FCC Chairman Ajit Pai announced plans Wednesday to transfer approval of applications to participate in the agency’s Lifeline program to states, where that power resided before the Obama administration’s FCC overhauled the program in 2016 and gave itself approval power.

“As we implement the Lifeline program – as with any program we administer – we must follow the law,” Pai said. “And the law here is clear: Congress gave state governments, not the FCC, the primary responsibility for approving which companies can participate in the Lifeline program under Section 214 of the Communications Act. This is how the program worked over two decades, over three Administrations, and over eight Chairmanships.”

Pai said the previous administration was guilty of “snatching this legal responsibility away from states and deciding to create its own federal ‘Lifeline Broadband Provider’ designation process.”

“At the time,” he continued, “I explained why the commission lacked the authority to do this.”

Pai voted against the Lifeline expansion plan after a bipartisan proposal with one of the FCC’s Democratic commissioners fell through, but he reiterated he supports adding broadband to the program that formerly only provided subsidies for phone service for as long as he’s chairman.

At the same time, he said the FCC will withdraw its defense against lawsuits from 12 states challenging the FCC’s Lifeline approval power in the D.C. Circuit Court of Appeals, and ask the court to send the case back to the agency.

“And the FCC will soon begin a proceeding to eliminate the new federal designation process,” Pai said.

Hanging in limbo are the applications of nine companies that received approval under then-Chairman Tom Wheeler weeks before Pai took the top office. The new Republican chairman suspended those applications shortly after taking office, pointing out all but one had yet to even take on Lifeline customers.

The exception was Kajeet, which partners with school districts in 41 states and Washington, D.C. to provide off-campus wireless broadband and phones for poor children to do homework. Now Pai is directing the FCC’s Wireline Competition Bureau to reject those applications.

“Hundreds of companies have been approved to participate in the Lifeline program through a lawful process,” Pai said. “Indeed, over 99.6 percent of Americans currently participating in the broadband portion of the program receive service from one of those companies.”

Pai encouraged new companies to “enter the program using this process.”

“Given this context, it would be irresponsible for the bureau to allow companies to sign up customers for subsidized broadband service through an unlawful federal authorization process that will soon be withdrawn,” he added. “This would force many consumers to switch broadband providers in a relatively short period of time, which wouldn’t be fair to them.”

Overall, nine suspensions out of Lifeline’s 900-plus providers affect less than 1 percent of companies participating in Lifeline.

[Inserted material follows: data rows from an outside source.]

Calculated properties

BEEF-vdW on rescaled rev-vdW-DF2 geometries run on outward diffusion of F at the Al-terminated γ-TiAl(110) surface, indices of the four-atom cell, 1.5 F atoms/nm², from its most stable site up to 2.15 Å deep to that on the surface (remark: not checked against measurements) finished: overall barrier height excluding zero-point energy = 0.44 eV
r2SCAN+rVV10 run on β-phase ZrF4(100), ligand transfer F* + BCl3 → Cl* + BFCl2, which hands Cl to a top Zr atom (originally bonded to 6 F; already with 2 Cl in place of as many F), surface area of 1.54 nm² per cell (remark: this method missed its lab check on barriers; includes a rearrangement after desorption) finished: largest cumulative energy rise from any state to a later one on the reaction and desorption pathway = 0.90 eV
rev-vdW-DF2 run on outward migration of boron at Ru(0001), boron at 1.7 atoms/nm², resurfacing from the most favorable site at most 2.15 Å deep to the most favorable surface site (remark: not checked against measurements) finished: overall barrier height excluding zero-point energy = 1.11 eV, zero-point energy correction to the barrier = 0 eV, rate prefactor ν at 300 °C = 5.9e+12 s⁻¹
rev-vdW-DF2//r2SCAN+rVV10 run on α-cristobalite SiO2(101) with 4.9 single silanols per nm², reaction O-SiMe3* + ZrCp(NMe2)3 → O-Zr(C5H5)(NMe2)2* + SiMe3(NMe2) (inhibitor's displacement; following O-H* + SiMe3(NMe2) → O-SiMe3* + HNMe2; the grafted Si is bonded to one O of the surface), 1.63 nm² cell (remark: not checked against measurements; a lower path may exist; includes a rearrangement after desorption) finished: max(Ej − Ei) over all states i and later states j of the reaction path, including the desorbed state = 2.27 eV
HSE06-D3(BJ)//r2SCAN+rVV10 run on HfO2(001) in the monoclinic phase, hydroxylated with 7.6 bridge-site OH per nm², etch step *Hf + *OH + HCl(g) + H2O(g) → *Hf-Cl + H2O(g) + H2O(g) (HCl turning OH into H2O, with H2O as the proton's relay), surface area of 1.06 nm² per cell (remark: not checked against measurements; a better way to the gas may need less; no saddle was found) finished: largest cumulative energy rise from any state to a later one on the reaction and desorption pathway = 1.90 eV
rev-vdW-DF2//r2SCAN+rVV10 run on Si0.5Ge0.5(100)-(2×1):H surface (one H per dimer atom), reaction Si-H* + Ti(OiPr)4 → Si-Ti(OiPr)3* + iPrOH (ligand exchange on a hydrogen-ended surface), A = 1.22 nm² per surface cell (remark: not checked against measurements; one random arrangement of the alloy) finished: max(Ej − Ei) over all states i and later states j of the reaction path, including the desorbed state = 1.13 eV
r2SCAN+rVV10 on rescaled rev-vdW-DF2 geometries run on inward F diffusion at stepped Mo(321), 1.8 F/nm², most stable site at depth ≤ 2.15 Å → most stable site at 2.15–4.3 Å depth (remark: not checked against measurements; a host atom moved far off its site) finished: overall barrier height excluding zero-point energy = 0.74 eV
ωB97M-V//r2SCAN+rVV10 run on hydroxylated hexagonal La2O3(0001) with a surface OH concentration of 10.0 × 10¹⁴ cm⁻², reaction O-H* + Ta(NtBu)(NEt2)3 → O-Ta(NtBu)(NEt2)2* + HNEt2 (first ligand exchange), A = 1.20 nm² per surface cell (remark: r2SCAN+rVV10 missed its lab check on barriers; crowded by its periodic images; includes a rearrangement after desorption) finished: max(Ej − Ei) over all states i and later states j of the reaction path, including the desorbed state = 0.47 eV
RPBE on rescaled rev-vdW-DF2 geometries run on outward diffusion of O at the Si-terminated MnP-type RhSi(011) surface, axes b < a < c, 1.3 O atoms/nm², from its most stable site 2.15 to 4.3 Å deep to that up to 2.15 Å deep (remark: not checked against measurements; a whole plane shifted sideways, so it may depend on the slab's size) finished: overall barrier height excluding zero-point energy = 0.16 eV
r2SCAN+rVV10 run on W(110) bearing 0.9 terrace O per nm², etch step *W + *O → WO(g) (the W is an adatom, and takes O from the terrace), surface area of 1.13 nm² per cell (remark: not checked against measurements; a higher saddle may lie on the way; its electronic state is in doubt) finished: largest cumulative energy rise from any state to a later one on the reaction and desorption pathway = 7.34 eV
rev-vdW-DF2 run on outward diffusion of H at the Al-terminated RuAl(100) surface, 1.4 H atoms/nm², from its most stable site 2.15 to 4.3 Å deep to that up to 2.15 Å deep (remark: not checked against measurements) finished: overall barrier height excluding zero-point energy = 0.23 eV, zero-point energy correction to the barrier = -0.06 eV, rate prefactor ν at 300 °C = 1.1e+13 s⁻¹
rev-vdW-DF2//r2SCAN+rVV10 run on α-AlF3(01-12) at its fivefold site, ligand transfer F* + BCl3 → Cl* + BFCl2, which hands Cl to a top Al atom (originally bonded to 5 F), 1.92 nm² cell (remark: r2SCAN+rVV10 missed its lab check on barriers; a lower path may exist; the ligand ends on another atom; the saddle may be that of another motion) finished: largest cumulative energy rise from any state to a later one on the reaction and desorption pathway = 0.60 eV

But that hasn’t stopped critics of Pai from slamming the chairman for taking actions that seemingly run counter to his pledge “to close the digital divide.”

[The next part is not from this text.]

Computed values

- Pd2CuCd in P4/mmm, #123: GGA-PBEsol compression modulus 159 GPa
- MnFe2Ga3 in C2/m, #12: r2SCAN meta-GGA compression modulus 128 GPa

“Chairman Pai committed that his leadership of the FCC would focus on closing the digital divide,” senior counsel Phillip Berenbroick of the consumer public policy group Public Knowledge said after Pai’s suspensions in February. “He has reneged on that commitment and signaled that the FCC might now be actively hostile toward small, competitive broadband providers and affordable access, which would exacerbate the digital divide.”